What does console gaming experience have to do with? I know how networks work, I can even design them. There are also plenty of PC games that don’t use dedi servers for when it’s deemed unnecesary like say borderlands with 4 player coop. I’m just saying you can’t get around the inferior nature of hosting games on someone’s residential connection on their machine - both in that they always get an advantage, and that their connection is certainly not ideal to be hosting that sort of thing.
Again, that’s not accurate. Someone sitting in one area, influencing the spawn, sometimes prohibitively, just going 5-2 is not helping. A team of 6 people going 5-2 is 30-12. What about the rest of the game?
Then the timer runs out. In TDM, a kill is a point for your team, a death is a point for the other team. If you kill more than you die, even if you’re a low score per minute camping asshole, you’re still going to win - how could you lose? You just might win after the timer runs out rather than racing to the score limit.
I have a 360, and I’ve played on live before - I just don’t know why you think it’s relevant to the discussion of whether or not a player hosting a game confers an advantage to that player - it would do so on any platform. You said most xbox games don’t have that connection bias, as if the xbox somehow magically changed the rules of networking.
That’s true, at least as far as the first part goes. There is a time limit. The problem comes with having an entire team that’s disciplined enough to camp and wait.
Again, the connection bias I was talking about was Blops only, with regards to West Coast hosts.
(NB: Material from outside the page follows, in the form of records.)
Relaxed surfaces of HO12ScHf5 (P21/c)

Miller indices refer to the conventional cell with roughly a = 30.4 Å, b = 5.2 Å, c = 5.3 Å, beta = 90.2°. A slab's termination, or an adsorbate's site, needn't be the most stable one. Unless it was free, the lattice is the bulk crystal's, which may come from another functional.

A (21-1) slab (12 H, 60 Hf, 144 O and 12 Sc atoms), relaxed in r2SCAN with the first 116 atoms held:
228
Lattice="7.4197 0 0 0.1282 31.2817 0 0 0 28.5543" pbc="T T F"
H 2.505 0.835 11.809
H 6.449 1.48 11.888
O 2.59 11.268 11.913
O 7.245 0.949 12.016
Hf 6.422 5.023 11.986
O 5.184 21.663 11.999
Hf 1.585 15.416 12.058
Hf 4.179 25.81 12.145
O 4.436 4.228 12.311
Hf 2.41 5.096 12.286
O 5.647 6.898 12.303
O 0.681 3.678 12.41
O 5.702 9.428 12.425
O 3.239 14.078 12.438
O 7.054 14.612 12.414
Hf 4.99 15.49 12.362
O 0.821 17.292 12.403
Hf 0.165 25.884 12.449
O 0.702 6.214 12.469
Hf 3.951 8.016 12.501
O 1.887 8.894 12.45
O 3.294 16.608 12.547
O 4.481 19.288 12.535
O 0.877 19.822 12.512
O 5.833 24.472 12.525
O 2.228 25.006 12.499
O 3.413 27.686 12.481
O 3.435 30.222 12.54
Hf 6.545 18.41 12.588
O 5.888 27.002 12.647
O 7.099 29.673 12.638
Hf 1.705 28.804 12.663
Hf 7.356 8.09 12.805
O 4.162 1.669 12.934
Hf 2.531 18.484 12.891
O 6.351 12.238 12.951
O 1.525 22.632 13.037
Hf 5.114 28.877 12.964
H 4.958 1.138 13.062
H 1.482 1.784 13.141
O 3.202 6.506 13.675
Hf 2.189 10.656 13.818
O 5.788 16.902 13.758
O 0.976 27.292 13.845
Hf 4.783 21.05 13.904
Sc 7.232 0.003 14.016
O 1.501 1.44 14.042
Hf 5.595 10.729 14.121
Sc 4.568 3.416 14.24
O 2.547 4.123 14.246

I have no idea why or how it would systematically prefer west coast hosts, that sounds strange. You’d think if they were going to deliberately build in a geographic component to evaluating who was host, they’d favor people from the center of the continent.
No, no, and yes. The care package will drop wherever the helicopter gets shot down. The best way to do it is a SAM turret, and if your opponent calls in the care package and it happens to come over the SAM turret at the edge of a map, the care package won’t even be retrievable.
Also, when you hear they have a chopper gunner or something like that coming in, find out what side it’s coming on and get the launcher ready. You can lock onto it before it’s even firing or over the field of play. If your team works together, you can take it down before it even fires a shot.